Bill de Blasio donor claims he received favors, control for illicit $160,000 contribution


(JTA) — A Bill de Blasio donor, who is a felon turned government witness, said his donations of $160,000 to the election campaign of the mayor of New York gave him access and input into municipal nominations.

Jona Rechnitz, 34, who in March pleaded guilty to making contributions in exchange for advantageous treatment from government officials, testified Thursday at Manhattan District court house in the bribery trial of former city corrections-union chief Norman Seabrook, the New York Post reported.

Rechnitz is accused of bribing Seabrook to get him to invest $20 million in union pension money in a hedge fund tied to one of Rechnitz’s friends, Murray Huberfeld. Rechnitz and Huberfeld are both Jewish. The actions attributed to them and Seabrook are part of a larger scandal exposed last year, involving high-ranking New York police officers who are accused of selling various services to businessmen.
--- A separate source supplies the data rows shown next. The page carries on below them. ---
BiHfSbO6 in P21212, No. 18 was studied in ML-DD-r²SCANH with spin-orbit coupling, where its predicted bandgap equals 4.21 eV.

Within ML-hybrid DFT (HSE06), Ba3SrIn in Pmma, No. 51 is found to have a predicted bandgap of 0.00 eV.

Ag2RuXeF11 in P1, No. 1 was studied in ML-hybrid DFT (HSE06), where its predicted bandgap equals 1.43 eV.

Within ML-hybrid DFT (HSE06), SrCaV2O7 in P21/c, No. 14 is found to have a predicted bandgap of 5.00 eV.

Within ML-hybrid DFT (HSE06), Zn3InAsS3 in Pmm2 is found to have a predicted bandgap of 1.83 eV.

Within ML-DD-RSH-CAM with spin-orbit coupling, Sr2Al4HgTe3Se6 in Pnma, No. 62 is found to have a predicted bandgap of 2.82 eV.

Within ML-hybrid DFT (HSE06), GeZrO3 in Cmmm is found to have a predicted bandgap of 2.10 eV.

Ba2Ge2Te3 in R-3m, No. 166 was studied in ML-HSE06 with spin-orbit coupling, where its predicted bandgap equals 0.79 eV.

NiPdSe3 in P21/m, No. 11 was studied in ML-hybrid DFT (HSE06), where its predicted bandgap equals 0.00 eV.

Within ML-hybrid DFT (HSE06), NiPa2O6 in P-31m, No. 162 is found to have a predicted bandgap of 4.43 eV.

Within ML-hybrid DFT (HSE06), Li3IrH6 in Fm-3m, No. 225 is found to have a predicted bandgap of 4.66 eV.

LaSc3CuSeClO9 in P-1, No. 2 was studied in ML-hybrid DFT (HSE06), where its predicted bandgap equals 2.75 eV.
Surrogate-model predictions for possibly hypothetical materials (not calculations):

Q: What does ML-r²SCAN+rVV10 with HSE06 band edges give for the LiF (001) (rock salt structure)/Al (111) interface?
A: The electron barrier is 5.08 eV.

Task: estimate the ML-r²SCAN+rVV10 with HSE06 band edges result for the Sc2Si2O7 (111) (thortveitite structure)/Ba (110) interface.
Answer: electron barrier 1.14 eV

Task: estimate the ML-r²SCAN+rVV10 with HSE06 band edges result for the NaF (001) (rock salt structure)/Ni (111) interface.
Answer: electron barrier 4.02 eV

Q: What does ML-r²SCAN+rVV10 with HSE06 band edges give for the ThO2 (110) (fluorite structure)/Ta (110) interface?
A: The electron barrier is 1.87 eV.

Task: estimate the ML-r²SCAN+rVV10 with HSE06 band edges result for the NaTaO3 (010) (orthorhombic perovskite structure)/Cu3Au (111) interface.
Answer: electron barrier 0.69 eV

Q: What does ML-r²SCAN+rVV10 with HSE06 band edges give for the Si3N4 (10−10) (β-silicon nitride structure)/Ir (111) interface?
A: The electron barrier is 3.98 eV.

Task: estimate the ML-r²SCAN+rVV10 with HSE06 band edges result for Bi(0001) on MgAl2O4(001) (spinel structure).
Answer: electron barrier 3.47 eV

Task: estimate the ML-r²SCAN+rVV10 with HSE06 band edges result for Ir(001) on La2SiO5(100) (X1 oxyorthosilicate structure).
Answer: electron barrier 3.29 eV

Q: What does ML-r²SCAN+rVV10 with HSE06 band edges give for the Ta2O5 (111) (B-type pentoxide structure)/Ni (111) interface?
A: The electron barrier is 1.19 eV.

Q: What does ML-r²SCAN+rVV10 with HSE06 band edges give for Bi(0001) on SrHfO3(001) (orthorhombic perovskite structure)?
A: The electron barrier is 2.53 eV.

Q: What does ML-r²SCAN+rVV10 with HSE06 band edges give for the ZnF2 (110) (rutile structure)/Fe (110) interface?
A: The electron barrier is 1.65 eV.

Q: What does ML-r²SCAN+rVV10 with HSE06 band edges give for the HfO2 (100) (polar orthorhombic hafnia structure)/Re (0001) interface?
A: The electron barrier is 2.09 eV.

{"compound": "Sc3Mg3IrCa2", "space_group": "No. 189", "method": "ML-DFT-r2SCAN", "plasma energy [eV]": 2.8}
{"compound": "Ag2NiGeS4", "space_group": "P1", "system": "S migration by the interstitial mechanism, path: the easiest", "method": "ML-r²SCAN on a learned potential's paths", "migration energy [eV]": 0.5}
{"compound": "amorphous Sb75Sr17B8 oxide", "method": "ML-DFT-r2SCAN", "remark": "a learned potential made the glass", "static dielectric constant": 14}
{"compound": "W–Na–O glass (22.2 at.% W, 7.4 at.% Na and 70.4 at.% O)", "method": "ML-r²SCAN with HSE06's shift", "remark": "a learned potential made the glass; this method failed a lab check", "estimated optical band gap (Tauc) [eV]": 4.2}
{"compound": "Li4SnC4", "space_group": "No. 164", "system": "V_{Sn} migration, path: the easiest", "method": "ML-r²SCAN on a learned potential's paths", "migration energy [eV]": 1.1}
{"compound": "junction between BaSnO3 and Sr0.5Pb0.5TiO3, strained to Sr0.5Pb0.5SnO3 (001)", "method": "an ML model of a dielectric-dependent hybrid + spin-orbit coupling", "remark": "this method failed a lab check", "conduction band offset Ec(second layer) − Ec(first layer) [eV]": 0.6}
{"compound": "La6ZnSi3SN9", "space_group": "No. 4", "method": "ML-HSE06 with spin-orbit coupling where it matters, averaged at 300 K, over all directions", "average hole effective mass (HSE06) [m_e]": 1.5}
{"compound": "Ba3CeS7", "space_group": "Imm2", "method": "ML-r²SCAN+rVV10", "hole effective mass [m_e]": 2.2}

When questioned about his ties to the ­administration, Rechnitz said during the 2013 campaign that the he and de Blasio spoke of “who he should be appointing for certain positions.” De Blasio’s spokesperson flatly denied Rechnitz’s claims.

After the elections, Rechnitz continued to remain in contact with de Blasio, attending his events and making donations to various projects led by the mayor, he said. And Rechnitz would request favors from de Blasio fund-raiser Ross Offinger, he added.

One favor involved a friend’s massive water bill, he said. Another concerned violations Rechnitz faced for a tenant subletting a residence on Airbnb.

“I always gave money, as long as I was seeing him produce results,” Rechnitz said of Offinger. “Whenever we would call him for access or for a ­favor, we were getting the response that we expected and the results we were expecting.”

Mayoral spokesman Eric Phillips dismissed the felon’s claims. “These are nothing but reheated, repackaged accusations that have been extensively reviewed and passed on by authorities at multiple levels,’’ Phillips told the Post. “The administration has never and will never make government decisions based on campaign contributions.”